Syrian rebels turn on their political leadership after EU lifts weapons embargo
Fighters want more of their members added to exiled Syrian National Coalition
Patrick Cockburn is an Irish journalist who has been a Middle East correspondent since 1979 for the Financial Times and, presently, The Independent. He was awarded Foreign Commentator of the Year at the 2013 Editorial Intelligence Comment Awards.
Wednesday 29 May 2013
Syrian rebel groups have strongly criticised their political leadership outside Syria, saying it has no real connection to the rebellion and calling for half of its members to be drawn from fighters inside the country.
The rebuke follows a chaotic week for the Syrian National Coalition (SNC) and is likely to further undermine the standing of the opposition to Syrian President Bashar al-Assad which has been treated by its foreign backers as if it were capable of replacing Mr Assad and its regime.
A meeting of the exiled SNC in Istanbul has still not decided if it will attend a peace conference in Geneva, tentatively planned for June, and, if so, who should attend. It is also deadlocked about Western-supported proposals to broaden the membership of the 60-member coalition with more secular representatives.
The statement issued in the name of the Revolutionary Movement in Syria said that the failure of the opposition had opened the door to “blatant interference” by outside powers. This is probably a reference primarily to Saudi Arabia and Qatar, which support different opposition factions; Qatar supports the Muslim Brotherhood, which is regarded with suspicion by the Saudis.
As serious diplomatic moves aimed at a negotiated settlement initiated by the US and Russia begin, the total disarray and rancorous disagreements of the Syrian opposition will seriously hamper efforts by their foreign backers to support them as the new leadership of Syria.
The Revolutionary Movement of Syria said it could not “bestow legitimacy upon any political body that subverts the revolution”. Moaz al-Khatib, the former leader of the coalition, said he had stepped down because he had no influence and the group was a proxy for Saudi Arabia and Qatar.

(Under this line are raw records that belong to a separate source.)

* BaHfSe3 (C2/c, #15): ML-r2SCAN+rVV10 average electron effective mass 0.39 m₀
* amorphous Si0.9Y0.1O1.698N0.168: an ML model of a learned potential density ρ 2.56 g/cm3
* InAlAs2(001)–ZrB2 interface: ML-r2SCAN γ_int 1.62 J m⁻²
* LaMo2SbO9 (C2/c, #15), terbium on the lanthanum site: an ML model of the study of a defect (r2SCAN, against HSE06's band edges, with one trapped carrier's self-interaction removed) (remark: further charges may be stable) formation energy of the defect with the Fermi level at mid-gap, under growth conditions that favour it 0.43 eV
* TlInGe6Se16 (I-42d): ML-r2SCAN+rVV10 (remark: without LO-TO splitting) highest optical phonon frequency at Γ 313 1/cm
* amorphous 29.9Al2O3–54HfO2–16.1Sc2O3 (mol%): ML-r2SCAN+rVV10 (remark: a learned potential made the glass) formation energy per atom -3.56 eV atom⁻¹
* NiTe2–ML MoSSe (Se side down) interface: ML-r2SCAN+rVV10 with HSE06 band edges (remark: this method failed a lab check) n-type Schottky barrier height 0.96 eV
* Al0.5Ga0.5As0.625Sb0.375/InAs0.25P0.75 on GaP0.4375Sb0.5625(001): ML-HSE06 + SOC (remark: this method failed a lab check) valence band step from InAs0.25P0.75 to Al0.5Ga0.5As0.625Sb0.375 0.37 eV
* CuAl5Te4S4 (P1, #1), neutral aluminum vacancy, μ_Al at the Al-rich limit: ML-r2SCAN formation energy E_f 3.47 eV
* Pb(111) on MgF2(100) (rutile structure): ML-r2SCAN+rVV10 (remark: this method failed a lab check) interfacial cleavage energy 0.21 J m⁻²
* YNi3 (Fm-3m): ML-r2SCAN predicted energy gap 0.00 eV
* amorphous Ge67Ti33 oxide: ML-r2SCAN with HSE06's shift (remark: a learned potential made the glass; this method failed a lab check) predicted optical band gap Eg from the Tauc plot 4.71 eV
* Tm3Rh2Ge2 (Pbcm, #57), (120) surface plane: ML-r2SCAN surface energy γ 1.45 J m⁻²
* CaHf0.5Ti0.5O3/NaTa0.75Nb0.25O3 on La0.5Bi0.5AlO3(001): an ML model of a dielectric-dependent hybrid + SOC (remark: this method failed a lab check) conduction band step from CaHf0.5Ti0.5O3 to NaTa0.75Nb0.25O3 -0.89 eV
* calcium monoaluminate (Ama2, #40): ML-r2SCAN average electron effective mass 0.48 m₀
* ZnBi2Nb2O9 (Cmc21), (111) surface: ML-r2SCAN surface energy γ 0.92 J m⁻²
* amorphous Zr0.83La0.17O1.615N0.2: ML-r2SCAN+rVV10 (remark: a learned potential made the glass) density ρ 5.64 g/cm3
* amorphous 54Al2O3–26Sc2O3–20Ta2O5 (mol%): ML-r2SCAN+rVV10 (remark: a learned potential made the glass) formation energy per atom -3.33 eV atom⁻¹
* LiYb2F7 (Cmm2), (011) surface: ML-r2SCAN IP 7.63 eV
* AuFeHf2O7 (P-1, #2), (010) surface plane, from the bulk band edges: ML-r2SCAN+U IP 6.81 eV
* IrOs/amorphous ZrO2: ML-r2SCAN (remark: a learned potential made the glass; this method failed a lab check) effective work function (EWF) 4.63 eV
* Ca(111) on top of ZnO(10−10) (wurtzite type): ML-r2SCAN+rVV10 with HSE06 band edges n-type Schottky barrier height -0.41 eV
* CaPdGaGe2 (I4mm, #107), neutral calcium vacancy, μ_Ca at the Ca-rich limit: ML-r2SCAN formation energy E_f 3.16 eV
* SrMg2As2 (C2/c, #15), (11-1) surface plane, from the bulk band edges: ML-r2SCAN IP 3.87 eV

The chaos in opposition ranks is also likely to discredit the EU decision to end the arms embargo on supplying weapons to the rebels. Russia warned that the decision would damage plans for peace talks being made by Russia and the US. In response, Russia has already said it will send ground-to-air S-300 missiles to Syria, while Israel has said it will act to stop their delivery.
Meanwhile, inside Syria elite troops are being sent to reinforce the government offensive against the town of Qusayr outside Homs, near the Lebanese border.
Rebels there have been under heavy attack for a week but are still holding out in parts of the town, which is heavily damaged. Fighters from Hezbollah in Lebanon are for the first time playing a central and open role in the fighting, which has also been joined, on the rebel side, by Sunni fighters from Lebanon.
In a further development, Britain said it had sent a letter to Secretary-General Ban Ki-moon with new information of alleged chemical-weapons use by the Syrian government. Britain’s UN Ambassador Mark Lyall Grant said his Government has continued to provide new information to the UN.